Corporate Governance

An ESOP does not require a company to change the management of the operations of the business. The following summarizes the corporate governance in an ESOP company:


  • The Board of Directors will appoint the ESOP trustee.
  • The ESOP trust, not individual employee participants, owns the stock in the ESOP; the employees only have beneficial ownership through the ESOP trust.
  • The ESOP trustee votes the ESOP stock for all issues except for certain unique circumstances like merging, selling, or liquidating the company or most of its assets.
  • The ESOP trustee can be an individual inside or outside the company or it can be a financial institution.

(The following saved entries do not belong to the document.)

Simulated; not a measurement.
{"formula": "BaGa2O3S", "space_group": "Imm2", "property": "Seebeck coefficient against doping and temperature", "of": {"carriers": "holes"}, "method": {"name": "Boltzmann equation at a constant relaxation time, on r²SCAN's bands with spin–orbit coupling", "program": "The DFT code and BoltzTraP2 26.3.1", "known_error": "In our only tests with gaps over 1 eV in r²SCAN, on three oxides and TiCoSb, whose gaps reach 2.2 eV, it fell short of all 14 measured coefficients, typically by a third."}, "notes": ["BoltzTraP2 interpolated the bands from 119 k-points that symmetry leaves distinct, and misses further points near the edges by about 1 meV.", "Each mass is that of one parabolic band with as many holes and the same conductivity or Seebeck coefficient.", "The values without an axis are for grains of all orientations side by side.", "While one sign of carrier conducts, the coefficient depends on how the relaxation time changes with energy, and not on its length. The second set of values has scattering in proportion to the density of states, which in doped crystals missed measurements by more, nearly always falling short, and sometimes had the wrong sign.", "Doping only moves the Fermi level in the static crystal's bands, which is crude at 10²¹ per cm³. Phonon drag and polarons are left out, and whether the crystal can be so doped or so heated isn't calculated.", "The remaining notes are on the crystal's structure and ground state.", "The gap in r²SCAN is typically 20 to 30% too narrow, by our tests."], "caution": "Some of these results are doubtful; see the notes after them.", "values": {"net_doping_per_cm3": [1e+18, 1e+19, 1e+20, 1e+21], "seebeck_coefficient_microvolt_per_K": {"300 K": [737, 539, 340, 138], "600 K": [774, 576, 377, 174], "900 K": [815, 617, 418, 222]}, "seebeck_coefficient_with_scattering_by_density_of_states_microvolt_per_K": {"300 K": [706, 507, 309, 112], "600 K": [768, 569, 371, 173], "900 K": [821, 622, 424, 231]}, "seebeck_coefficient_by_axis_microvolt_per_K": {"a": {"300 K": [734, 536, 337, 134], "600 K": [761, 563, 364, 157], "900 K": [775, 577, 378, 172]}, "b": {"300 K": [750, 551, 353, 151], "600 K": [798, 600, 402, 203], "900 K": [877, 679, 482, 291]}, "c": {"300 K": [742, 544, 345, 143], "600 K": [805, 607, 408, 213], "900 K": [878, 680, 483, 292]}}, "conductivity_over_relaxation_time_1e18_per_ohm_m_s": {"300 K": [0.0047, 0.047, 0.46, 3.9], "600 K": [0.0025, 0.025, 0.25, 2.1], "900 K": [0.0018, 0.018, 0.18, 1.6]}, "conductivity_over_relaxation_time_by_axis_1e18_per_ohm_m_s": {"a": {"300 K": [0.01, 0.1, 1.0, 8.3], "600 K": [0.0051, 0.051, 0.51, 4.3], "900 K": [0.0033, 0.033, 0.32, 2.8]}, "b": {"300 K": [0.0016, 0.016, 0.16, 1.4], "600 K": [0.00096, 0.0096, 0.095, 0.85], "900 K": [0.00083, 0.0083, 0.083, 0.79]}, "c": {"300 K": [0.0023, 0.023, 0.23, 2.0], "600 K": [0.0014, 0.014, 0.14, 1.2], "900 K": [0.0012, 0.012, 0.12, 1.2]}}, "fermi_level_below_the_valence_band_top_eV": {"300 K": [-0.18, -0.12, -0.06, 0.01], "600 K": [-0.4, -0.28, -0.16, -0.04], "900 K": [-0.64, -0.46, -0.28, -0.09]}, "conductivity_mass_in_electron_masses": {"300 K": [6.0, 6.0, 6.1, 7.3], "600 K": [11, 11, 11, 13], "900 K": [16, 16, 16, 18]}, "seebeck_mass_in_electron_masses": {"300 K": [6.6, 6.6, 6.5, 5.4], "600 K": [4.4, 4.4, 4.3, 3.8], "900 K": [4.0, 4.0, 4.0, 3.8]}, "highest_power_factor_over_relaxation_time_1e10_W_per_m_K2_s": {"300 K": 8.6, "600 K": 6.7, "900 K": 7.8}, "doping_at_that_power_factor_per_cm3": {"300 K": 5e+20, "600 K": 7e+20, "900 K": 1e+21}, "seebeck_coefficient_at_that_power_factor_microvolt_per_K": {"300 K": 193, "600 K": 202, "900 K": 222}, "gap_of_these_bands_eV": 3.59}, "structure": {"cell": {"a": 8.957, "b": 9.911, "c": 5.509}, "sites": [["Ba", "2a", 0, 0, 0], ["Ba", "2b", 0, 0.5, 0.3278], ["Ga", "8e", 0.1951, 0.1879, 0.4879], ["O", "4d", 0, 0.2017, 0.3883], ["O", "8e", 0.2176, 0.1717, 0.8188], ["S", "4c", 0.304, 0, 0.3303]], "relaxed_in": "r²SCAN", "starting_structure": "a calculated one, made by putting other elements into a structure from the Materials Project or the Crystallography Open Database and relaxing it with the learned potential PET-OMat"}, "ground_state": {"method": "r²SCAN", "program": "dft", "energy_above_hull_meV_per_atom": 14, "magnetic_order": "none"}, "notes_on_the_results": {"notes": ["The holes are so heavy that they may hop rather than move in bands, which the calculation assumes.", "The bands have a gap of 3.59 eV, against a gap of 3.60 eV without spin–orbit coupling.", "Within 0.3 eV of their top, the valence bands have maxima at the zone-boundary point k = (0.5, 0.5, 0) (one valley), at Γ (one valley, 0.01 eV lower), at Γ (one valley, 0.19 eV lower), at the zone-boundary point k = (0, 1, 0) (one valley, 0.21 eV lower) and further off at other points. Here k is in the reciprocal axes of the conventional cell. Valleys with a barrier of under 15 meV between them count as one.", "The highest power factor is sought among the dopings of 10¹⁷ to 10²¹ per cm³ that give the coefficient the carriers' own sign, and leave the Fermi level within 0.5 eV of the gap. At 900 K it is still rising at one of those limits."]}, "run_times": {"this_property": ["r²SCAN+SOC single point with band energies, 3 runs (14 atoms, 45 k-points): from 14 s (bands at 38 k-points) to 62 s (bands at 94 k-points) on 16 vCPUs, summing to 96 s.", "BoltzTraP2, band interpolation and Boltzmann transport (14 atoms, 20 bands, 119 irreducible k-points): 6 s on 4 vCPUs (AMD EPYC).", "BoltzTraP2, band interpolation and search for valleys (14 atoms, 20 bands, 119 irreducible k-points): 4 s on 4 vCPUs (AMD EPYC).", "Together these used 26 vCPU-minutes."]}}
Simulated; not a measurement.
{"formula": "TaW3", "space_group": "Fm-3m", "property": "relaxed structure and formation energy", "method": {"name": "r²SCAN", "program": "dft", "known_error": "On alloys and other crystals with few anions or none in our tests, it missed measured formation enthalpies by 0.05 eV per atom and volumes by 1.5% on average. Its competing phases and elements may have used one too. Put on one zero, their energies agreed within 0.13 meV per atom in nine of ten, but about one magnetic run in fifty ended in another state."}, "notes": ["A learned potential took the relaxation's first steps, and DFT finished it. No distortion of lower symmetry was looked for, except any that an order of spins or orbitals brings, so the crystal may be unstable against one.", "The values with spin–orbit coupling rest on a further run, with no atom moved. All the others leave it out.", "The hull is built from a list of measured and predicted phases of these elements, in the same method. Most of those were relaxed by a learned potential and then loosely by DFT, which in a few left the potential's cell as it was.", "In our tests the cohesive energies of 22 transition metals missed by 0.4 eV per atom on average, and a compound carries its elements' errors in proportion.", "The states at the Fermi level are averaged over about 0.1 eV.", "A label such as W1 counts that element's sites, in the structure's order.", "The formation energy is relative to bcc Ta and bcc W.", "The relaxed crystal is itself among the listed phases, one from the Materials Project."], "structure": {"cell": {"a": 6.39}, "sites": [["Ta", "4a", 0, 0, 0], ["W", "4b", 0.5, 0.5, 0.5], ["W", "8c", 0.25, 0.25, 0.25]], "relaxed_in": "r²SCAN", "before_relaxation": {"source": "an ordered model of a disordered alloy, made by putting other elements into a structure from the Materials Project or the Crystallography Open Database and relaxing it with the learned potential PET-OMat", "space_group": "Fm-3m", "cell": {"a": 6.425}, "sites": [["Ta", "4a", 0, 0, 0], ["W", "4b", 0.5, 0.5, 0.5], ["W", "8c", 0.25, 0.25, 0.25]]}}, "values": {"formation_energy_eV_per_atom": -0.091, "energy_above_hull_meV_per_atom": 6, "cohesive_energy_eV_per_atom": 8.06, "band_gap_eV": 0.0, "states_at_fermi_level_per_eV_per_atom": 0.4, "unenhanced_sommerfeld_coefficient_mJ_per_K2_per_mol_of_atoms": 0.94, "density_g_per_cm3": 18.65, "volume_Å3_per_atom": 16.31, "magnetic_order": "none", "formation_energy_with_spin_orbit_eV_per_atom": -0.09, "band_gap_with_spin_orbit_eV": 0.0, "states_at_fermi_level_with_spin_orbit_per_eV_per_atom": 0.38, "dimensions_of_bonding": 3, "is_polar": false, "nearest_neighbours_Å": {"Ta–W": 2.77, "W–W": 2.77}, "neighbours": {"Ta": "14 W (8 at 2.77 and 6 at 3.19 Å)", "W1": "8 W at 2.77 Å and 6 Ta at 3.19 Å", "W2": "10 W (4 at 2.77 and 6 at 3.19 Å) and 4 Ta at 2.77 Å"}, "lowest_mixture_of_other_formulas": [{"formula": "TaW5", "space_group": "Cmmm", "share_of_atoms": 0.5, "formation_energy_eV_per_atom": -0.076, "structure_is_from": "Alexandria"}, {"formula": "TaW2", "space_group": "I4/mmm", "share_of_atoms": 0.5, "formation_energy_eV_per_atom": -0.119, "structure_is_from": "OQMD"}], "energy_above_that_mixture_meV_per_atom": 6}, "notes_on_the_results": {"notes": ["Another structure of this formula, one from OQMD in space group Immm, lies 1 meV per atom below the crystal, which counts as a tie, and has nearly the same volume.", "No lower state came from starting with parallel spins."]}, "run_times": {"relaxation_and_ground_state": ["The learned potential PET-MAD, first guess at the structure, which DFT may not use (4 atoms): 10 s on 4 vCPUs (Intel Xeon).", "r²SCAN single point, 4 runs (4 atoms): from 3 s (5×5×5 k-mesh, spin-polarised) to 5 s (8×8×8 k-mesh, spin-polarised, light settings) on 4 vCPUs (AMD EPYC), summing to 17 s.", "r²SCAN relaxation, 2 runs (4 atoms): 6 s (8×8×8 k-mesh, 5 steps) and 6 s (15×15×15 k-mesh, 2 steps) on 4 vCPUs (AMD EPYC).", "r²SCAN single point with band energies (4 atoms, 9×9×9 k-mesh, bands at 132 k-points): 6 s on 4 vCPUs (AMD EPYC).", "r²SCAN single point with density of states (4 atoms, 13×13×13 k-mesh): 4 s on 4 vCPUs (AMD EPYC).", "r²SCAN+SOC single point with density of states (4 atoms, 13×13×13 k-mesh): 6 s on 16 vCPUs (AMD EPYC).", "Together these used 4.9 vCPU-minutes."]}}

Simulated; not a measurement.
{"formula": "SrAuO2", "space_group": "C2/m", "property": "refractive index and optical absorption", "method": {"name": "r²SCAN by independent particles, moved to HSE06's gap, without excitons, local fields, phonons or spin–orbit coupling", "program": "dft", "known_error": "In our tests on 54 crystals with direct gaps over 1.2 eV, it missed the refractive index measured below the gap by 3% on average, while Abbe numbers were about a quarter too high, and absorption near the edge was often only half the measured."}, "notes": ["If p, d or f levels of Au form a band edge, spin–orbit coupling mixes them, which can brighten a weak or forbidden transition, though not one that parity forbids, and can shrink the spread between polarisations.", "If this gap lies between the filled and the empty d levels of Au, excitations within that shell can absorb light far below it.", "The onsets share the error of HSE06's gap. In our one test on a compound with trivalent Cu, Ag or Au, the mixed-valent AgO, HSE06's gap was a few tenths of an eV narrower than the measured one, though it often overstates other metals' gaps between d levels.", "Coordinates of k are in the reciprocal axes of the conventional cell.", "The remaining notes are on the crystal's structure and ground state.", "In our tests on compounds of Rh, Ir, Pd, Pt or Au with oxygen or a halogen, the gap in r²SCAN was typically 30 to 50% narrower than HSE06's, which may itself be too wide."], "caution": "Some of these results are doubtful; see the notes after them.", "structure": {"cell": {"a": 7.088, "b": 9.851, "c": 3.624, "beta": 89.94}, "sites": [["Sr", "4e", 0.25, 0.25, 0], ["Au", "2c", 0, 0, 0.5], ["Au", "2d", 0, 0.5, 0.5], ["O", "4h", 0, 0.2058, 0.5], ["O", "4i", 0.2508, 0, 0.7725]], "relaxed_in": "r²SCAN", "starting_structure": "a calculated one from the Materials Project"}, "values": {"refractive_index_at_long_wavelengths": 2.36, "electronic_permittivity": 5.56, "refractive_index_at_589_nm": 2.54, "refractive_index_at_589_nm_by_polarisation": {"at 19° from c": 2.18, "at 19° from a": 2.65, "along b": 2.76}, "birefringence_at_long_wavelengths": 0.406, "birefringence_at_589_nm": 0.577, "abbe_number": 8.1, "onset_of_direct_absorption_at_1_per_μm_eV": 3.02, "onset_above_band_gap_eV": 0.14, "onset_of_direct_absorption_at_10_per_μm_eV": 3.13, "direct_absorption_at_589_nm_per_μm": 0, "efficiency_of_an_ideal_solar_cell_0.5_μm_thick_by_direct_absorption_percent": 4.4}, "ground_state": {"method": "r²SCAN", "program": "dft", "energy_above_hull_meV_per_atom": 49, "magnetic_order": "none"}, "notes_on_the_results": {"notes": ["Every transition is moved up by 0.84 eV, which makes the least direct gap 2.94 eV, as in HSE06. The band gap in HSE06 is 2.88 eV, and without phonons nothing is absorbed between the two.", "The transition across r²SCAN's least direct gap, at a point near k = (0, 1, 0.13), is weak: its Kane energy 2|p|²/m is 0.02 eV, as a mean over polarisations. No transition at that point up to 3.0 eV higher has a mean Kane energy of 1 eV.", "Some polarisation reaches 1 per μm at 3.01 eV, and at 3.09 eV all of them do, a spread of 0.08 eV. The first polarisation lies along b and the last at 45° from a, 90° apart.", "Up to 10 eV, the mean ε₂, smoothed, has peaks of 7.9 at 3.6 eV and 4.6 at 6.3 eV.", "Sunlight (AM1.5G) offers 2.5 mA/cm² above the band gap of 2.88 eV, of which a film 500 nm thick on a mirror, with no reflection at its front, absorbs 1.8 by direct transitions. With only the radiative loss of a perfect absorber with that gap, a film's efficiency would be 4.4%.", "Spin–orbit coupling, which is left out, narrows the least direct gap by 0.12 eV, and may move the onsets by as much.", "In hindsight, the test on AgO probably shows no error of HSE06's."]}, "run_times": {"this_property": ["HSE06 single point with band energies (8 atoms, 96 k-points, bands at 3 k-points): 14 s on 16 vCPUs (AMD EPYC).", "r²SCAN single point with independent-particle optics, 2 runs (8 atoms, 120 k-points): 15 s (1 k-point for the optics, 23 empty bands) and 4.9 min (37 empty bands) on 4 vCPUs (AMD EPYC).", "Together these used 24 vCPU-minutes."]}}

Since the Board appoints the ESOP trustee, the Board can indirectly control the company even if the ESOP owns a majority of the outstanding shares. It’s important to note that the individuals who are responsible for the maintenance and control of the ESOP are fiduciaries under ERISA.

Other Planning Opportunities

Multiple planning opportunities are associated with ESOPs. For example, a privately owned company with an ESOP has a regulatory obligation to repurchase the stock of anyone in the ESOP who receives a distribution due to retirement death, disability or termination. This requirement to “make a market” in the stock in the ESOP is called the repurchase liability. Like other corporate benefit plan liabilities, the ESOP repurchase liability can be funded with life insurance. Nonqualified plans and buy-sell agreements are commonly combined with ESOPs. In addition, since an ESOP creates liquidity for a company’s owners, estate planning strategies are often implemented or modified after an ESOP transaction.

Who is a Typical ESOP Candidate?

Following are characteristics of typical ESOP candidates:

  • A closely-held C or S corporation generally worth $5M+
  • History of profitability ($500,000 of after-tax net income); the key is to have positive operating earnings to ensure a good enterprise valuation.
  • A stable base of employees over which to allocate the ESOP stock. A good guideline is 30 or more employees. S corporations generally need a larger base to avoid anti-abuse rules.
  • Since the annual ESOP contributions are limited to a percentage of payroll, good ESOP candidates have a total payroll of at least $500,000 to $1,000,000.
  • Owner comfort with the concept of employee ownership
  • Successor management in place or in the wings
  • Available corporate credit

Summary

ESOPs provide a tax-advantaged means for business owners to sell interests in their companies while still maintaining control. Business owners considering a sale of all or a portion of their businesses should at least consider an ESOP.